I would like to do some comparisons for each row in one dataframe to each row in another dataframe. This by nature scales at x^2, but I was wondering if there were any good way of doing this?
df1 = pd.DataFrame([
{"value": 1, "timestamp": "1970-01-01T00:00:00z"},
{"value": 2, "timestamp": "1970-01-01T00:00:00z"},
...
])
df2 = pd.DataFrame([
{"value": 3, "timestamp": "1970-01-01T00:00:03z"},
{"value": 4, "timestamp": "1970-01-01T00:00:04z"},
...
])
With these two dataframes, I would like to be able to make calculations for 1-3, 1-4, 2-3 and 2-4
The calculations that needs to take place, involve comparing the columns for each 'row-pair'.My first method of doing this was just with the use of itertools' module function product. I.E.
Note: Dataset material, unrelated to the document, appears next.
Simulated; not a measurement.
{"formula": "V4O5F7", "space_group": "P1", "property": "altermagnetism and spin splitting", "method": {"name": "r²SCAN+U (U = 1 eV on V)", "program": "dft", "known_error": "Its classing of a given order agreed with a second analysis for all 137 antiferromagnets in our tests, so it is as sure as the calculated order and structure."}, "notes": ["The remaining notes are on the crystal's structure and ground state.", "In our tests on five chlorides and bromides, the gap in r²SCAN with a U was up to 1.5 eV too narrow. We have tested no fluoride, whose gap may be several eV too narrow.", "r²SCAN+U can choose the wrong magnetic order, or give one to a crystal that really has none.", "A U can give moments to a compound with one d electron that really has none, as it does the metal SrVO₃, and VO₂, whose ions really pair."], "structure": {"cell": {"a": 5.112, "b": 5.242, "c": 8.903, "alpha": 72.96, "beta": 89.68, "gamma": 61.26}, "sites": [["V", "1a", 0, 0, 0], ["V", "1a", 0.2183, 0.5182, 0.7651], ["V", "1a", 0.5417, 0.0157, 0.5031], ["V", "1a", 0.7772, 0.5241, 0.2591], ["O", "1a", 0.0333, 0.7993, 0.8828], ["O", "1a", 0.0864, 0.2904, 0.8549], ["O", "1a", 0.569, 0.2635, 0.3527], ["O", "1a", 0.9003, 0.7812, 0.5917], ["O", "1a", 0.9105, 0.754, 0.1815], ["F", "1a", 0.0826, 0.2499, 0.4419], ["F", "1a", 0.4145, 0.7569, 0.6757], ["F", "1a", 0.4232, 0.7543, 0.0949], ["F", "1a", 0.4573, 0.2549, 0.6412], ["F", "1a", 0.5289, 0.7626, 0.3917], ["F", "1a", 0.5767, 0.29, 0.9351], ["F", "1a", 0.9738, 0.2362, 0.1501]], "relaxed_in": "r²SCAN+U (U = 1 eV on V)", "starting_structure": "a calculated one from the Materials Project"}, "values": {"is_altermagnet": false, "largest_spin_moment_within_a_sphere_μB": 0.8}, "ground_state": {"method": "r²SCAN+U", "program": "dft", "energy_above_hull_meV_per_atom": 10, "magnetic_order": "antiferromagnetic"}, "notes_on_the_results": {"notes": ["In the calculated order, spins are parallel out to 3.54 Å, and opposed in all of the V1–V2 pairs at 3.75 Å and in all of the V1–V4 pairs at 3.81 Å. An element's sites are numbered as they come in the structure. The real crystal's pattern can be another.", "It isn't an altermagnet, since a translation takes one spin's atoms to the other's, which makes the two spins' bands the same at every k-point. None of the orders that were searched is one."]}}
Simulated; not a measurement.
{"formula": "NbO2", "space_group": "P2_1/c", "property": "plasma frequency and Fermi velocity", "method": {"name": "r²SCAN", "program": "The DFT code and BoltzTraP2 26.3.1", "known_error": "In our tests on 28 metals, its plasma frequencies missed the measured ones by 13% in the median and were mostly too high, most of all in the magnets Fe and FeSn, at 1.7 and 2.6 times the measured."}, "notes": ["BoltzTraP2 interpolated the bands from 9072 irreducible k-points. The sums over the Fermi surface are at 300 K, without spin–orbit coupling. The plasma frequency is Drude's, unscreened. All electrons are taken to have one mean free path λ, which isn't calculated. Correlations that make electrons heavier are left out.", "These are the figures of the magnetic order that is given, and can change much with that order.", "The remaining notes are on the crystal's structure and ground state.", "Without a U, r²SCAN can turn an insulating oxide or halide with moments into a metal.", "r²SCAN can give a metal moments that are too large, or that the real one lacks, and can choose the wrong order."], "caution": "Some of these results are doubtful; see the notes after them.", "values": {"plasma_frequency_eV": 0.61, "rms_fermi_velocity_1e5_m_per_s": 1.73, "resistivity_times_mean_free_path_1e-16_ohm_m2": 250, "lowest_plasma_frequency_eV": 0.2, "highest_plasma_frequency_eV": 0.98, "resistivity_times_mean_free_path_along_best_axis_1e-16_ohm_m2": 101, "resistivity_times_mean_free_path_along_worst_axis_1e-16_ohm_m2": null}, "structure": {"cell": {"a": 5.025, "b": 4.988, "c": 5.328, "beta": 102.84}, "sites": [["Nb", "4e", 0.2156, 0.0543, 0.2933], ["O", "4e", 0.0677, 0.7477, 0.0201], ["O", "4e", 0.4397, 0.1816, 0.6401]], "relaxed_in": "r²SCAN", "starting_structure": "a calculated one from the Alexandria database"}, "ground_state": {"method": "r²SCAN", "program": "dft", "energy_above_hull_meV_per_atom": 53, "magnetic_order": "antiferromagnetic"}, "notes_on_the_results": {"notes": ["The plasma frequency is 0.98 eV along a, 0.32 along b and 0.20 normal to the ab plane, with a root mean square of 0.61.", "The resistivity times λ is 101 × 10⁻¹⁶ Ω m² along a, 680 along b and 1600 normal to the ab plane, with a harmonic mean of 250. A product of over 999 isn't given as a value, since it is only rough, and the k-mesh's noise can make it far too low.", "These figures aren't quite converged: between the two densest k-meshes that were used, the lowest, the middle and the highest plasma frequency differ by 0.00, 0.00 and 0.04 eV, and their root mean square by 4%.", "In this method it has few carriers, whose number rests on a slight overlap of the bands, so these figures are only rough.", "The remaining notes are on the crystal's structure and ground state.", "The crystal lies 53 meV per atom above another structure of this formula, one from the Materials Project in space group I4_1/a."]}, "run_times": {"this_property": ["r²SCAN single point with band energies, 15 runs (12 atoms, 672 k-points, spin-polarised): from 31 s (bands at 320 k-points) to 97 s (bands at 1,512 k-points) on 16 vCPUs, summing to 17 min.", "BoltzTraP2, band interpolation and Boltzmann transport, 3 runs (12 atoms, 8 bands): from 4 s (165 irreducible k-points) to 9 s (1,166 irreducible k-points) on 4 vCPUs (AMD EPYC), summing to 17 s.", "BoltzTraP2, band interpolation and Boltzmann transport, 2 runs (12 atoms, 8 bands): 27 s (3,239 irreducible k-points) and 3.4 min (9,072 irreducible k-points) on 32 vCPUs (Intel Xeon).", "Together these used 6.5 vCPU-hours."]}}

for (_,x), (_,y) in product(X, Y):
func(x, y)
This of course doesn't scale so nicely. In desperation I've come up with a new 'solution' that I can't imagine is more scalable
df1.apply(lambda x: df2.apply(lambda y: func(x, y), axis=1), axis=1)
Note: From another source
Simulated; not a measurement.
{"formula": "InAs", "space_group": "F-43m", "property": "the optical frequencies, with the atoms that move in each", "method": {"name": "lattice dynamics at Γ, starting from the crystal as relaxed in BEEF-vdW", "program": "VASP 6.6.1", "run_in": "BEEF-vdW", "as_run": ["VASP calculated the vibrations at Γ from displacements in BEEF-vdW, for the relaxed crystal."], "in_general": "The harmonic frequencies at the zone centre of the primitive cell are calculated in the ground state's own method and magnetic order, for a metal or an insulator. They leave out the longitudinal shift, anharmonicity and the rest of the zone, so they can't show that a crystal is stable. Against 15 or more crystals' measurements, r²SCAN's and HSE06's highest frequency was typically 2 or 3% off, more if soft. Our DFT code gives the force constants, or VASP the forces on displaced atoms, from which our own scripts take them. The scripts impose the crystal's symmetry and the acoustic sum rule, and find the modes."}, "notes": ["VASP calculated the vibrations at Γ from displacements in BEEF-vdW, for the relaxed crystal."], "values": {"lowest_optical_vibration_at_Γ_in_cm⁻¹": 196, "highest_vibration_at_Γ_without_the_longitudinal_shift_in_cm⁻¹": 196}, "structure": {"cell": {"a": 6.231}, "sites": [["In", "4a", 0, 0, 0], ["As", "4c", 0.25, 0.25, 0.25]], "relaxed_in": "BEEF-vdW", "starting_structure": "a measured one from the Crystallography Open Database"}, "notes_on_the_results": {"notes": ["Optical vibrations at Γ in cm⁻¹: 196 (×3). Its kinetic energy is 61% As and 39% In.", "Each element's frequency in cm⁻¹, if one of its atoms moved in every primitive cell, all in step, with the other atoms held, as a root mean square over sites and directions: In 123 and As 153. The root mean square of all the frequencies at Γ, with the three acoustic ones as zero, is 139 cm⁻¹."]}, "run_times": {"this_calculation": ["VASP, BEEF-vdW forces in one displaced cell for Γ phonons, 2 runs (2 atoms, 15×15×15 k-mesh): 1.8 to 2.9 min each on 16 vCPUs (AMD EPYC)."]}}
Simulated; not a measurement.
{"formula": "MgVPd2", "space_group": "P4/mmm", "property": "magnetic ground state among collinear orders", "method": {"name": "r²SCAN", "program": "dft", "known_error": "On metals of V to Ni other than oxides and halides in our tests, it told rightly whether a magnet has a net moment or is an antiferromagnet in 82 of 96, made strong magnets' net moments 14% too large on average, and gave moments to 13 of 22 that have no magnetic order. Its competing phases and elements may have used any of our builds. Put on one zero, their energies agreed within 0.13 meV per atom in nine of ten, but about one magnetic run in fifty ended in another state."}, "notes": ["The moments are spins alone, and a site's is that within a sphere whose radius is about 0.4 of its atom's shortest bond.", "Plain r²SCAN's moments in the antiferromagnetic metals that we tested were about right where the measured ones are large, but 1 to 2 μB too high where those are about 2 μB or less. Plain r²SCAN also gives moments, small or large, to many metals that have no magnetic order."], "caution": "Some of these results are doubtful; see the notes after them.", "structure": {"cell": {"a": 2.87, "c": 7.357}, "sites": [["Mg", "1a", 0, 0, 0], ["V", "1b", 0, 0, 0.5], ["Pd", "2h", 0.5, 0.5, 0.2535]], "relaxed_in": "r²SCAN", "starting_structure": "a calculated one from the Alexandria database"}, "values": {"magnetic_order": "antiferromagnetic", "kind_of_order_is_decided_in_this_method": true, "net_moment_μB_per_formula_unit": 0.0, "site_moments_μB": {"V": [1.99, -1.99]}, "list_of_orders": [{"order": "the ground state's order (spins opposed in half of the V–V pairs at 2.91 Å, all at 4.11 Å and all at 7.18 Å)", "energy_meV_per_magnetic_atom": -92}, {"order": "spins opposed in half of the V–V pairs at 2.91 Å, all at 4.11 Å and none at 7.18 Å", "energy_meV_per_magnetic_atom": -64}, {"order": "spins opposed in half of the V–V pairs at 2.91 Å, half at 4.11 Å and none at 7.18 Å", "energy_meV_per_magnetic_atom": -41}, {"order": "spins opposed in all of the V–V pairs at 2.91 Å, none at 4.11 Å and all at 7.18 Å", "energy_meV_per_magnetic_atom": -27}, {"order": "parallel spins", "energy_meV_per_magnetic_atom": 0}]}, "ground_state": {"method": "r²SCAN", "program": "dft", "energy_above_hull_meV_per_atom": 48}, "notes_on_the_results": {"notes": ["By their coarse meshes of k-points, the list's energies can be several meV off.", "Spins are opposed in half of the V–V pairs at 2.87 Å and in all at 4.06 Å. The spins form alternating (101) layers, 2.7 Å apart.", "This is the lowest state found from nine collinear starts. The list's distances and energies, per V, are from rougher runs with fewer k-points, on the structure relaxed from parallel spins. With the two compared states relaxed and with the full k-points, this state lies 110 meV per V below parallel spins. The list leaves out further states, from −25 up."]}}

This also doesn't scale well, in fact in the tests that I've done, it's actually slower.
This the main idea of what I'd like to do, and certainly not the optimal way of doing it..
df1 = pd.DataFrame([
{"value": 1, "timestamp": "1970-01-01T00:00:01z"},
{"value": 2, "timestamp": "1970-01-01T00:00:02z"},
...
])
df2 = pd.DataFrame([
{"value": 3, "timestamp": "1970-01-01T00:00:03z"},
{"value": 4, "timestamp": "1970-01-01T00:00:04z"},
...
])
def func(x, y, lst):
lst.append(x["value"] + y["value"])
results = []
df1.apply(lambda x: df2.apply(lambda y: func(x, y, results), axis=1), axis=1)
print(results) # [4, 5, 5, 6, ...]
Edit: In response to the comment Panda Kim came with. I've come up with a new method. Unfortunately it doesn't seem to be any faster though.
'New method'
def apply_func(row, df_dict):
start = row["ts_min_x"] - row["ts_min_y"]
end = row["ts_max_x"] - row["ts_max_y"]
start_ts = max([row["ts_min_x"], row["ts_min_y"]])
end_ts = min([row["ts_max_x"], row["ts_max_y"]])
duration = (end_ts - start_ts).total_seconds()
if row["id_x"] not in df_dict:
df_dict[row["id_x"]] = {}
if row["id_y"] not in df_dict.get(row["id_x"]):
df_dict[row["id_x"]][row["id_y"]] = []
df_dict[row["id_x"]][row["id_y"]].append(
(start, end, start_ts, duration)
)
df1 = pd.DataFrame([
{"id": 1, "active": True, "ts_min": 1, "ts_max": 10},
{"id": 2, "active": False, "ts_min": 10, "ts_max": 12},
{"id": 3, "active": True, "ts_min": 12, "ts_max": 19},
])
df2 = pd.DataFrame([
{"id": 4, "active": True, "ts_min": 4, "ts_max": 9},
{"id": 5, "active": True, "ts_min": 9, "ts_max": 16},
{"id": 6, "active": False, "ts_min": 16, "ts_max": 19},
])
df_dict = {}
merged = df1.merge(df2, how="cross")
merged.apply(lambda x: apply_func(x, df_dict), axis=1)
res_df = pd.DataFrame(df_dict)
res_df = res_df.dropna(axis=1, how="all").dropna(axis=0, how="all")
This is the method I came up with. Is it possible to do what's being done here, but in a faster way?